Sample column: Heroes Met and Lessons Learned while Melting a Mercury

 

     Did you know steel "belts" in tires are actually wires not much bigger than those florists use to secure flowers in bouquets? I recently learned that the hard way.

     I drove my dad (90 years old; a shrinking 6'4" frame; down probably 50 pounds from his healthier-days 270 norm; stubborn) to the barber shop in his '83 Mercury, a big luxury-type car. On the way back, it started bump-bumping like when a tire slowly goes flat. We made it to his house, but when we stopped, smoke came out above the left front tire. Thick, ugly, stinky smoke.

    Getting out of a car for Big Daddy (family nickname) at this stage of life was not speedy. The smoke kept getting worse. When he was finally standing, Daddy said, "Pop that hood." He wanted to see if he could fix it!

    After convincing him "no way," I fought the hard-to-unlock house door — by then, there were flames — and called 911. While I was in the house, the tire blew out and fire spread through the front of the car.

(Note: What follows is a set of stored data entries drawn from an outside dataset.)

Computed values

At the r²SCAN level, substitutional Cr solute on the Ru site at the (0001) deformation fault (I2) in Ru (elemental ruthenium) (P6₃/mmc, No. 194) shows a magnetic moment of Cr (on the site nearest the fault plane) of 2.36 μB and a magnetic moment of Cr (far from the fault) of 1.86 μB. According to r²SCAN, Cr on Sc's site at the coherent twin boundary on (111) in Al3Sc (Pm-3m) has a magnetic moment of Cr (on the site nearest the fault plane) of 3.17 μB and a magnetic moment of Cr (far from the fault) of 3.12 μB.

Computed values

crystal  space group  case  theory  computed lowest direct bandgap [eV]  lab value
LaAlO3  I4/mcm  +3% biaxial strain in the (001) plane, other dimensions held  revTPSS  3.775  unstrained LaAlO3 (perovskite, R-3c): band gap = 5.6 eV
Computed values

With r²SCAN, we obtain for monoclinic InVO4 (C2/m, No. 12) an average volume per atom of 13.8 A^3/atom. In experiments on InVO4 (Cmcm), the volume is 13.53 Å³/atom (diffraction).

Calculations on monoclinic RuNF2 (P2_1/c, No. 14) with r2SCAN+rVV10 yield an average volume per atom of 11.2 A^3/atom.

With r²SCAN, we obtain for Ti2V5Al (P4/mmm) an average volume per atom of 15.2 A^3/atom.

With r²SCAN, we obtain for orthorhombic InAl3O6 (Pbca, No. 61) an average volume per atom of 10.8 A^3/atom.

DFT results

Formula, Space group, Theory, Remark, Formation energy referenced to the Cmc21 phases of Ba₂MgAs₂ and Sr₂MgAs₂ [meV per atom]
BaSrMgAs2, Cm, HSE, doubtful: it includes the strain energy of another functional's geometry, 7.452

Computed values

PBEsol on HSE06 bands + SOC predicts that wurtzite GaN [P63mc] has a hole drift mobility μp (⊥ c, T = 300 K) of 64.78 cm2/V·s, a hole mobility along the c axis at 300 K of 49.14 cm2/V·s, a μp (∥ strained plane, avg., 300 K) of 56.96 cm2/V·s and a p-type carrier mobility at 300 K, perpendicular to the plane of applied strain of 64.78 cm2/V·s. Experiment gives GaN (P63mc) a hole mobility of 30 cm²/(V s) (wurtzite, highest value) and a hole mobility of 10 cm²/(V s) (hexagonal, 300 K).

    We got maybe 50 yards away and Daddy balked big time; didn't want to go beyond the apple tree shade. It wasn't far enough if the thing blew, and the interior was now an inferno. We snailed our way further. A car pulled over and asked if we needed help. I don't know our answer, but they decided "yes."

     The younger of the two men, sporting a tee shirt with some violent message on it, stayed beside us and chatted. The other one, after an emergency vehicle barreled by, stood on the roadside to flag down the next missile.

     The two…let's call them gentlemen since that's who they were…stayed with us until police and a fire truck arrived. As our first on-the-scene helpers left, I told the young man, "I even like your shirt."

     The car had a full tank of gas. Its back seat was engulfed in flames. When the fire truck arrived, I saw no way they could prevent an explosion that would make Hollywood jealous. I wanted them to be frantic as I had been since seeing the first smoke.

     Instead, the firemen calmly unrolled hoses, checked to insure there were no tangles, manned posts CLOSE TO THE CAR as if they didn't know better, and began dousing the fire.

    Big Daddy's car is a was. The tire where the fire started was a bouquet of tiny wires. The front was a crumbling charcoal skeleton; the steering wheel was melted, and those leather seats were showing their last layer of foam rubber. Groceries in the back seat floor area, including now char-broiled lamb — well, go figure. When they towed the car away, a large puddle of disintegrated car guts spilled into the driveway.

     One of those strange coincidences: an on-scene fireman had been getting a haircut while Big Daddy was. "I was just bragging at the barber shop about the mileage on my Mercury," Daddy reminded him. "I guess I'll have to change that tune."

     Here are some things that went right. The policeman (a former student of mine), once he located us, did what was needed: he calmed us. Once the fire was out, he helped us back to the house, then got out of the way.

     The firemen put the fire out. The one who was gathering data asked questions respectfully and answered ours in like manner.

     Here are some lessons learned: If a door lock is nigh on to impossible to negotiate under normal circumstances, have it replaced. It can eat up urgent time in an emergency.

     If a call to 911 gets disconnected by the frantic caller, they'll call back. 911 can get the address from a land line number.

     It really is important to have a legible house address where it can be read from the road.

     Know where your garden hose is.

     For heaven's sake, buy a fire extinguisher, read the directions, and keep it handy.

     Worry about a sudden suspicious car noise, even if the dashboard lights are calm. If the noise gets worse, stop and check. Should you kinda think you might sort of smell smoke, home being less than a mile away is irrelevant.

     Several heroes emerged during our Mercury melt. The ones in uniforms earned that title by doing their jobs. And the ones out of uniform? That old adage "don't judge a book by its cover" works as "don't judge heroes by their shirt messages."